Aim of the task ::
Check each statement against the email exchange about Sony BVU 800 series TBCs, answering yes if it agrees and no if it does not, and quote the deciding words exactly.
1. The message from Dave Hogan was sent on a Wednesday.
2. The heterodyne process caused no signal degradation.
3. 3/4" umatic decks allowed direct output of the separate luminance and heterodyned signals to another deck.

Excerpt ::
________________
Oh well, there goes my theory! I keep telling my clients things were easier when you had 2 choices, film or BVU!
Nick H
From: "Dave Hogan mactvman@yahoo.com [Avid-L2]" <Avid-L2@yahoogroups.com>
To: "Avid-L2@yahoogroups.com" <Avid-L2@yahoogroups.com>
Sent: Wednesday, October 8, 2014 6:53 PM
Subject: Re: [Avid-L2] OT: Sony BVU 800 series TBCs color direct vs. color process?
I don't have a tentelometer, but here goes...
To record on 3/4", a composite signal with a 3.58mHz color signal superimposed onto a luminance signal was first split into it's separate chrominance and luminance signals. As 3.58Mhz is a difficult frequency to record onto slower 3/4" u-matic tape/head speeds, it is first heterodyned down to 688 kHz to record on it's separate chrominance channel. This was done to different frequencies by all helical scan recording systems. (beta, vhs and 1").
On playback, the signal was heterodyned back up to 3.58mHz, and re-imposed onto the luminance signal. The heterodyne process introduced some signal degradation, so 3/4" umatic decks allowed direct output of the separate luminance and heterodyned signals to another deck for cleaner dubs, and to TBCs for cleaner color processing.
IIRC there were direct camera to U-matic recorders that recorded higher quality initially, due to the fact that the luminance channel and chrominance channels were generated directly from the RGB signals of the camera, and therefore never suffered the degradation of an initial compositing of the luminance and chrominance. The precursor to YUV signals of betacam and digital betacam, which recorded two separate color difference signals sampled at half the bandwidth of luminance.
________________
Data extracts ::
- chalcopyrite ZnSnP2 (space group I-42d): BEEF-vdW calculated largest E_g near the Fermi energy 0.928 eV, calculated gap between the highest occupied and lowest unoccupied levels 0.928 eV [measured: band gap 1.45 eV (chalcopyrite)]
- chalcopyrite CuGaTe2 (space group I-42d), Al substituting for Ga, 1 in 10: DFT-HSE06 calculated largest E_g near the Fermi energy 1.448 eV, calculated gap between the highest occupied and lowest unoccupied levels 1.448 eV [measured: undoped CuGaTe2 (I-42d): band gap 1.2 eV]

Calculated properties

We ran r2SCAN meta-GGA on a-InGaZnO₄ (cooled at 270 K/ps) with interstitial H (charge: -1, H–In bonds: 1.89 Å and 1.93 Å, nearest O to H: 2.42 Å) (remark: a learned potential made the glass; this method's wavenumbers just missed their lab check) and found that its highest harmonic wavenumber of H is 1392 cm-1 and its Bader charge of H is -0.42 e.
Simulation summary

Formula & Symmetry & Theory & Remark & Energy relative to the zinc blende structure [meV/atom] \\
\hline
wurtzite Si0.5Ge0.5 & - & PET-MAD-S 1.6 (machine-learned potential) & - & 17.12 \\
rock-salt MgSe & Fm-3m & SCAN & - & 12.43 \\
zinc monoselenide (ZnSe) & P63/mmc & r²SCAN+D3(BJ) & doubtful: it includes the strain energy of another functional's geometry & 311.4 \\
wurtzite gallium(III) antimonide & - & HSE06 & doubtful: it includes the strain energy of another functional's geometry & 11.04 \\
boron monophosphide (BP) & R-3m & MS2 & - & 113.1 \\
WZ aluminium arsenide & - & PBEsol+SOC & doubtful: it includes the strain energy of another functional's geometry & 4.95 \\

DFT results

* As2 Ba1 Ir1 Mn1 (I-4m2), neutral barium vacancy defect, simulation box of 25 atoms: PBEsol+DMFT (remark: not the ground state) largest lasting moment of a d shell in the paramagnet 2.710 μB, largest instantaneous moment of a d shell 3.116 μB
* Ag1 In1 Ni1 Pd2 (Cm): PBEsol+DMFT largest lasting moment of a d shell in the paramagnet 0.879 μB, largest instantaneous moment of a d shell 1.047 μB
* Mg2 Rh1 Zr1 (F-43m): PBEsol+DMFT largest lasting moment of a d shell in the paramagnet 0.073 μB, largest instantaneous moment of a d shell 1.149 μB
* C7 Nb2 Ta5 (R-3m), boron-on-carbon substitution (site 2 of 4), with 14.3% boron: PBEsol+DMFT largest lasting moment of a d shell in the paramagnet 0.079 μB, largest instantaneous moment of a d shell 1.659 μB
* ScNi2P2 (I4/mmm), neutral Sc-on-Ni antisite, 25-atom cell: PBEsol+DMFT largest lasting moment of a d shell in the paramagnet 0.014 μB, largest instantaneous moment of a d shell 0.964 μB
* ordered Mn₂Ga₀.₅Al₂.₅ (C2/m), (100) slab, 5.9 Å thick film: PBEsol+DMFT largest lasting moment of a d shell in the paramagnet 3.578 μB, largest instantaneous moment of a d shell 3.698 μB
* K2 Mn1 Se2 (Ibam), neutral potassium interstitial, simulation box of 30 atoms: PBEsol+DMFT (remark: not the ground state) largest lasting moment of a d shell in the paramagnet 4.763 μB, largest instantaneous moment of a d shell 4.788 μB
* Hf1 Mo1 O4 (I4₁/amd), chromium-on-molybdenum substitution, substituted fraction x = 1/4: PBEsol+DMFT largest lasting moment of a d shell in the paramagnet 2.065 μB, largest instantaneous moment of a d shell 2.310 μB
* Au1 In1 Ni1 Sn1 (P3m1), neutral tin vacancy defect (site 2 of 3), simulation box of 36 atoms: PBEsol+DMFT largest lasting moment of a d shell in the paramagnet 0.060 μB, largest instantaneous moment of a d shell 0.972 μB
* BaRuO3 (P63mc): PBEsol+DMFT largest lasting moment of a d shell in the paramagnet 0.765 μB, largest instantaneous moment of a d shell 1.661 μB
* Ta4Mo (I4/mmm), (001) surface, 8.2 Å film: PBEsol+DMFT largest lasting moment of a d shell in the paramagnet 0.046 μB, largest instantaneous moment of a d shell 1.738 μB, mass enhancement of the quasiparticles 1.012
* V2CdCl6 (C2/m): PBEsol+DMFT (remark: not the ground state) largest lasting moment of a d shell in the paramagnet 2.972 μB, largest instantaneous moment of a d shell 3.048 μB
________________
Answer for this exercise ::
1. Yes: "Sent: Wednesday, October 8, 2014 6:53 PM"
2. No: "The heterodyne process introduced some signal degradation"
3. Yes: "3/4" umatic decks allowed direct output of the separate luminance and heterodyned signals to another deck"